China's top procurator Cao Jianming said Sunday that prosecutors nationwide investigated 2,524 corrupt officials at or above the county head level, with 198 at the prefectural level and seven at the ministerial level.
The prosecutors took a hard line on civil servants who abuse their power for personal gains or take bribes, investigating 7,366 people in administrative and law-enforcement departments and 2,395 in the judiciary system, said Cao, while delivering a work report at the annual session of the National People's Congress (NPC).
Reviewing the work of the Supreme People's Procuratorate (SPP) in 2011, Cao, procurator-general of the SPP, said greater emphasis was put to the combination of punitive and preventive measures, with procuratorates at all levels launching extensive publicity campaigns to prevent work-related crimes.
For 2012, Cao said measures such as preventive consultation, preventive investigation and warning education would be deepened to boost the building of punishment and prevention system for corruption.
According to Wang Yukai, a professor with the National Academy of Administration, the lack of prevention is often the reason for officials, especially the chief official of a department, to make the initial wrong step and then begin to take more bribes or embezzle more state assets until they are busted.
In a separate report to the parliamentary session Sunday, China's chief justice Wang Shengjun said courts nationwide convicted 29,000 people for embezzlement, bribery and malfeasance last year.
Cao said efforts were intensified last year to crack down on crimes of offering bribes, prosecuting 4,217 bribers, a year-on-year increase of 6.2 percent.
"Combining prevention and punishment will be more effective in combating corruption.
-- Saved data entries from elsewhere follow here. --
| formula | symmetry | system | method | remark | result |
|---|---|---|---|---|---|
| Si8H8O2 | P-1 | - | ML-r2SCAN+rVV10 | - | electron effective mass 0.86 m_0 |
| Mg6TiO8 | Fm-3m | Nb substitutional on Ti | ML-DD-RSH-CAM | further charges may be stable | transition level ε(+1/0) measured from the VBM 5.25 eV |
| SrCaZnP2(011) | Cmc21 | - | ML-r2SCAN+rVV10 | - | surface formation energy 0.97 J m⁻² |
| NiPd3O8 | C2/m | - | ML-r²SCAN | - | modulus of rigidity (G) 62 GPa |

# Predictions of a model fitted to DFT (not calculations)

Calculations on Pt₅GeB₂ (I4/mcm, no. 140) with ML-DFT (r2SCAN) yield a Drude plasma energy (maximum over directions) of 4.09 eV.
With ML-DFT (r2SCAN), we obtain for ordered YGa₀.₅Al₁.₅ (P3m1, no. 156) a Drude plasma energy (maximum over directions) of 4.47 eV.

But it will also require greater efforts to improve the anti-corruption system and further engage the public and the media in overseeing power," said Wang, the professor.
A communique issued after a plenary meeting of the discipline watchdog of the Communist Party of China (CPC) in January said, "The task of anti-corruption remains arduous. The war on corruption has scored evident achievements, but prominent problems still exist, and although anti-corruption efforts have been intensified, corruption still occurs."
It said greater efforts would be made to build a system of corruption prevention and control and more emphasis would be put to the combination of prevention and punishment in 2012, which the communique called "a year of significance" for deepening the anti-corruption drive.
Zheng Hong, an NPC deputy and procurator-general of the People' s Procuratorate of Guangdong Province, said, "A concept should be established to view both punishment and prevention as achievements. Investigating and preventing work-related crimes are equally important."
Zheng said the prevention of such crimes should be done in a comprehensive manner, employing measures of education, preventive investigation and crime-file inquiring to advance prevention in both individuals and industries.
Meanwhile, Zheng said preventive work should be intensified in grassroots organizations and corruption-prone areas just as in big construction projects.
Chen Shu, an NPC deputy and lawyer from the southern city of Guangzhou, said the more emphasis on prevention shows China is improving its anti-corruption system to reduce work-related crimes at the root. This would mean less damage to the society, Chen added.
As the current national anti-corruption five-year plan will end by this year, Chen proposed harsher punishment for bribers in drawing the next plan.
"This is to create a social environment that will eventually lead to the ban on the corrupt 'hidden rules', and to confine market entities to operate according to the law. It's also a preventive measure in another perspective," Chen said.